There's more good news: Most of them wasted their money on losers. To update Winston Churchill, never have so many expended so much for so little.

But the bad news is that they'll be back anyway.

If you thought 2012 was a money trough - the independent super PACs reportedly spent a combined $1.3 billion - wait and see what happens next time.

Granted, big money and power politics have been wedded forever. Back when JFK was being bankrolled by Joe Kennedy, he joked that his dad had sent him a telegram saying, "Dear Jack: Don't buy a single vote more than is necessary. I'll be damned if I'm going to pay for a landslide." Bob Dole, the longtime Republican senator, simply said, "Poor people don't contribute to campaigns."

But now we have a money bazaar unlike any other. The big donors have been virtually unleashed. Thanks to the Supreme Court's 2010 Citizens United ruling, it's now deemed protected free expression when rich people, corporations, and unions spend unlimited sums on behalf of their favored candidates. Virtually overnight, the resulting super PACs became the new normal. This is a healthy development only if you pine for an elective oligarchy.

What a waste

If this were a rational world, one might assume that the fat cats would be inhibited by the bad investments of 2012. And what a colossal waste of money it was.

Restore Our Future, a GOP-friendly super PAC that was financed by a small group of hedge-fund managers, energy executives, and other rich folks, spent roughly $150 million on Mitt Romney - who wound up getting fewer votes than John McCain in 2008, when Republican spirits were supposedly at low ebb. American Crossroads, a super PAC cofounded by GOP strategist Karl Rove, along with a Crossroads affiliate that could conceal the identities of donors, spent $300 million not just on Romney, but also on a slew of failed congressional candidates. And then we have Sheldon Adelson, the casino mogul who funneled $70 million into super PACs that rolled the dice and came up snake eyes - Newt Gingrich in the primaries, Romney in the general, and losing Senate candidates in Virginia and Florida.

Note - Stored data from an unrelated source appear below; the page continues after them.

formula & symmetry & system & functional & remark & result & experimental value \\
\hline
NiCu$_2$ & P$\bar{3}$m1 & - & PBEsol & - & e-ph resistivity at 300 K (I ∥ ab) 2.924 μΩ-cm; phonon contribution to the c-axis resistivity at 300 K 2.977 μΩ-cm; λ$_e$-ph 0.104; 300 K electron mean free path 28.47 nm & - \\
SrBe$_2$PAs & I4mm & - & PBEsol & - & Voigt–Reuss–Hill shear modulus 37.55 GPa; aggregate Young's modulus Y (VRH) 95.68 GPa; C11 172.5 GPa; C12 11.95 GPa; C13 36.52 GPa & - \\
Ti4SnGeAs2Te4 & I-42m & - & rVV10 & - & volume per atom 21.4 Å³/atom & - \\
In$_2$Bi & P6$_3$/mmc & - & LDA & doubtful: it includes the strain energy of another functional's geometry & formation energy from the elements 0.03 eV atom⁻¹ & - \\
RbScTe2 & P63/mmc & +0.8% biaxial strain in the (0001) plane & r2SCAN & - & calculated bandgap energy 1.27 eV & - \\
TiPtAu & P4/nmm & - & vdW-DF2 & - & volume per atom 18.1 Å³/atom & - \\
SrMgZn2F8 & Cmmm & +2.4% biaxial strain in the (001) plane & PBEsol & - & strain energy 6.104 meV atom⁻¹; ⟨σ$_∥$⟩ (tension positive) 3.013 GPa & - \\
CdLa$_2$ & Cmcm & - & HSE06 & - & lowest zone-centre optic mode frequency (negative when imaginary) 20.14 1/cm & - \\
CsInW$_2$O$_8$ & P$\bar{3}$m1 & - & r2SCAN & doubtful: two programs disagree under PBEsol & m$_e$* 3.78 m₀ & - \\
Cu5Si & P-62m & -1% uniaxial strain along [11-20] & HISS & - & calculated bandgap energy 0.00 eV & - \\
GeS$_2$ & P4$_2$/nmc & - & r2SCAN+D3(BJ) & - & total-energy difference E − E_I$\bar{4}$2d 27.30 meV atom⁻¹ & - \\
PbO2 & I41/amd & +1.5% biaxial strain in the (100) plane & r2SCAN & without LO-TO splitting & maximum zone-center phonon frequency (no LO-TO splitting) 638 1/cm & unstrained PbO2 (P42/mnm): highest zone-centre phonon = 653 cm⁻¹ (Raman) \\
DFT results

tetragonal La₈Si₅As [No. 82] by r2SCAN => formation enthalpy -0.90 eV per atom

DFT (r2SCAN) predicts that an O vacancy in amorphous Ga-Zn oxide (Ga:Zn = 1:5) (mean over O sites bonded to 4 Zn) (remark: a learned potential made the glass; not checked against measurements) has a ΔE_site relative to the average oxygen site (charge +2) of -0.13 eV. DFT (r2SCAN) predicts that a-InGaZnO4 (cooled at 3 K/ps) with interstitial H (mean over O sites whose first shell is 2 In + 2 Zn) (remark: a learned potential made the glass; not checked against measurements) has a ΔE_site relative to the average oxygen site (charge +1) of -0.05 eV.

Calculated properties

amorphous InGaZnO4, In atom (neighbours O at 2.06, 2.07, 2.11 and 2.64 Å; nearest metal Ga at 3.28 Å; 1.91 Å from the defect) with the most spin in its sphere at an O vacancy (charge +1; the missing O was bonded to 2 In and 1 Ga; nearest metals In at 1.9 Å, In at 2.0 Å, Ga at 2.6 Å, Ga at 2.7 Å and In at 3.5 Å) by r2SCAN meta-GGA (remark: a learned potential made the glass) => s-projected atomic spin population (PAW sphere) 0.092 electrons, p-orbital spin population in the atom's PAW sphere 0.071 electrons, spin-up minus spin-down d occupation in the atom's PAW sphere 0.002 electrons
dried amorphous SiO2, with strained, exposed Si and 1.4 free OH per nm², reaction O-H* + Ru(tmm)(CO)3 → O-Ru(CO)3(tmm·H)* (Ru(tmm)(CO)3 = tricarbonyl(trimethylenemethane)ruthenium), 1.45 nm² cell by HSE06-D3(BJ)//r2SCAN+rVV10 (remark: not checked against measurements; one patch of a glass that a learned potential made; the slab has a lower form) => adsorbed-product state energy with respect to the isolated reactants -0.83 eV
HF* → F* + H* on F-precovered Ru(0001) (9.8 F atoms/nm²), slab cell with a surface area of 1.02 nm² by RPBE//rev-vdW-DF2 (remark: an adsorbed state may be short-lived; the barrier may be too high, as the path starts above the reactants' lowest state; the layer rearranges into a higher form than its reference, and a lower one may exist) => activation barrier relative to the adsorbed reactant 1.65 eV
monoclinic HfO2 (space group P21/c), vanadium (V, which isn't a vacancy) on Hf's site, net spin 2 μB at charge -1 and 3 μB at charge -2 by r2SCAN meta-GGA (remark: such values missed their lab check) => Franck–Condon relaxation energy in charge state -1 after a vertical transition from charge state -2 0.99 eV, Huang–Rhys factor on the q = -1 potential energy surface, starting from the q = -2 structure 22, effective mode energy in charge state -1, one-dimensional -1/-2 configuration coordinate 37 meV, effective mode energy in charge state -2, one-dimensional -1/-2 configuration coordinate 34 meV
phenol adsorbed on bare Si(100), with buckled dimers (p(2×2)), 0.85 intact molecules per nm² by rev-vdW-DF2//r2SCAN+rVV10 (remark: the same calculation in r2SCAN+rVV10 missed its lab check) => adsorption energy, negative when adsorption is favourable -1.46 eV
non-crystalline In–Ga–Zn oxide with [In]:[Ga]:[Zn] = 1:3:2, Ga atom (bonded to 3 O; to 4 O without the defect; 2.42 Å from the defect) at an O vacancy holding one H (charge +1; as H on metal; the missing O was bonded to 2 Ga and 1 Zn; nearest metals Ga at 1.9 Å, Zn at 1.9 Å, Ga at 2.4 Å, Ga at 3.7 Å and Zn at 3.9 Å) by r2SCAN meta-GGA (remark: such values missed their lab check; a learned potential made the glass) => quadrupole interaction constant C_Q of the ⁷¹Ga nucleus 59.9 MHz, EFG asymmetry parameter η 0.42
perovskite (BaTiO$_3$)_8 cell with Mg occupying 1 and Ta occupying 2 of the Ti positions, most stable configuration found, fully relaxed, monoclinic Cm, pseudocubic a ≤ b ≤ c by DFT (PBEsol) (remark: not checked against measurements; the cell is polar, so this may be a frozen ferroelectric's response; includes local shifts around the defects) => ionic contribution to the polarization based on formal charges 14.7 μC/cm2
an isolated pair of neutral S and Cu atoms, lowest electronic state found, relative to the separate atoms by scalar-relativistic ωB97M-V (remark: not checked against measurements) => interaction energy ΔE$_{int}$ at 0.2 Å 8810.1 eV, interaction energy ΔE$_{int}$ at 0.25 Å 5505.8 eV, interaction energy ΔE$_{int}$ at 0.3 Å 3586.9 eV, interaction energy ΔE$_{int}$ at 0.35 Å 2404.0 eV, interaction energy ΔE$_{int}$ at 0.4 Å 1668.7 eV, interaction energy ΔE$_{int}$ at 0.45 Å 1201.2 eV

Most of the "outside money" in 2012 was intended to benefit Republicans. The nonpartisan Sunlight Foundation has determined that two-thirds of it went to losers.

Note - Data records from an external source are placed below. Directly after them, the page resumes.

crystal  space group  case  functional  remark  energy of formation [eV]
AlMg2NaS4  I-42m  neutral missing Na atom, 64-atom simulation cell, with respect to the elemental phases  hybrid DFT (HSE06)  doubtful: it includes the strain energy of another functional's geometry  4.14
Zr2AuC  P63/mmc  neutral Zr vacancy, 32-atom cell, from the pure elements  MACE-MPA-0 (machine-learned potential)  -  3.93
Cd2OS  Cmc2_1  neutral missing Cd atom (4-fold site), 32-atom simulation cell, with respect to the elemental phases  SCAN+rVV10  doubtful: it includes the strain energy of another functional's geometry  4.39
Sn2Rh3Y  P6mm  neutral Rh-on-Sn antisite, 36-atom simulation cell, with respect to the elemental phases  DFT (PBEsol)  -  2.25
Rh3Ti5  P6_3/mcm  neutral missing Ti atom (8-fold site), 32-atom supercell, Ti-rich conditions  DFT (LDA)  doubtful: it includes the strain energy of another functional's geometry  1.86
AlPtLaO6  P312  neutral missing O atom, 27-atom simulation cell, with respect to the elemental phases  MACE-MPA-0 (machine-learned potential)  -  1.10
Cu2Sb2Se5  -  neutral Sb vacancy in a sheet, 36-atom cell, from the pure elements  DFT (r2SCAN)  -  1.11
Al5InAs3Sb3  P3m1  neutral missing As atom (next to 4 Al), 36-atom simulation cell, with respect to the elemental phases  vdW-DF-cx  doubtful: it includes the strain energy of another functional's geometry  3.49
Sn2ZnBeAs4  I-42m  neutral missing Zn atom, 32-atom simulation cell, with respect to the elemental phases  AM05  doubtful: it includes the strain energy of another functional's geometry  2.37
In5AuSc  P4/mmm  neutral In-on-Au antisite, 28-atom simulation cell, with respect to the elemental phases  r2SCAN+SOC  doubtful: it includes the strain energy of another functional's geometry  1.57
GaIn5P5As  Pmm2  neutral missing P atom (site 3 of 5), 24-atom simulation cell, with respect to the elemental phases  DFT (PBEsol)  doubtful  2.23
Pd5CrP  P4/mmm  neutral missing P atom, 28-atom simulation cell, with respect to the elemental phases  SevenNet-l3i5 (machine-learned potential)  -  2.82
Hf4S7Se  -  neutral missing S atom (site 4 of 7) in a sheet, 36-atom simulation cell, with respect to the elemental phases  hybrid DFT (HSE06)  doubtful: it includes the strain energy of another functional's geometry  4.22
Sr2OPo  P4/nmm  neutral missing O atom, 32-atom simulation cell, with respect to the elemental phases  LAK  doubtful: it includes the strain energy of another functional's geometry  6.54
fluorite-type BaF2  -  neutral He interstitial defect, 24-atom supercell, Ba-rich conditions  PET-OMat-S+D3(BJ) (machine-learned potential)  -  0.07
Zn2SSe  P1  neutral S vacancy (site 3 of 3), 36-atom cell, from the pure elements  DFT (r2SCAN)  -  4.10
Co2BaB2  I4/mmm  neutral C interstitial defect, 25-atom simulation cell, with respect to the elemental phases  r2SCAN+rVV10  -  0.91
RhZn15  P312  neutral B interstitial, 48-atom cell, Rh-rich  DFT (r2SCAN)  doubtful  2.19
Rh6NbZr  P6_3/mmc  neutral missing Zr atom, 48-atom simulation cell, with respect to the elemental phases  hybrid DFT (HSE06)  doubtful: it includes the strain energy of another functional's geometry  6.21
La2PdNi3As4  P-4m2  neutral Pd-on-Ni antisite (4-fold site), 30-atom cell, from the pure elements  DFT (PBEsol)  -  -0.50
InCr6Si  Pm-3  neutral missing Si atom, 32-atom simulation cell, with respect to the elemental phases  PET-OMat-S (machine-learned potential)  -  4.23
NbHf2TiO8  P1  neutral missing Hf atom (site 2 of 2), 36-atom simulation cell, with respect to the elemental phases  MACE-MPA-0 (machine-learned potential)  -  6.71
CuTlF3  I4/mcm  neutral missing Tl atom, 30-atom simulation cell, with respect to the elemental phases  DFT (r2SCAN)  -  2.71
YKRb2F6  P2_1/c  neutral Xe interstitial defect, 40-atom simulation cell, with respect to the elemental phases  r2SCAN+rVV10  doubtful: it includes the strain energy of another functional's geometry  1.13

Moreover, the GOP fat cats wound up hurting their own party. Last winter, Adelson's largesse enabled Gingrich to stay in the primary race long after it was clear that he didn't have a prayer of winning the nomination; donor Foster Friess did the same for Rick Santorum. As a result, Romney had to spend more time pandering to the conservative base, at the expense of wooing the centrist voters he'd need in the fall. Worse, Adelson financed King of Bain, the pro-Newt documentary that savaged Romney's private-equity career and opened the door for team Obama to do the same.

In other words, money doesn't necessarily equal victory. And that alone should reassure those who fear its impact.

Arms race

But I doubt that the failures of 2012 will get moneyed Americans to close their checkbooks in the future. Remember, these are people who shrug off bad investments more easily than the average Joe makes peace with a bad restaurant meal.

Adelson is a classic case. When asked last week whether he regretted his election-year outlays, he replied: "That's how you spend money. Either that or become a Jewish husband." (Memo to Republicans concerned about the party's performance among women: Don't hire Adelson as a spokesman.)

So they'll double down and try to invest more wisely next time. And no candidate of either party will want to wait to be ambushed by a hostile super PAC; it will be wiser to woo donors who are willing to bankroll a friendly super PAC. Indeed, something like this happened in 2012: Obama initially opposed the super PAC option, but he changed his mind after assessing the threat. By the end of the campaign, his side had pulled nearly even in the super PAC money race.

And we'll soon see that race intensify. Every candidate will insist that unilateral disarmament is akin to suicide, and that endless fund-raising is a necessary evil, if only to keep pace with the enemy.

We heard the same basic argument during the arms race with the Soviets, but this time we're not so powerless. When the next political ad season rolls around, we can always turn off the TV.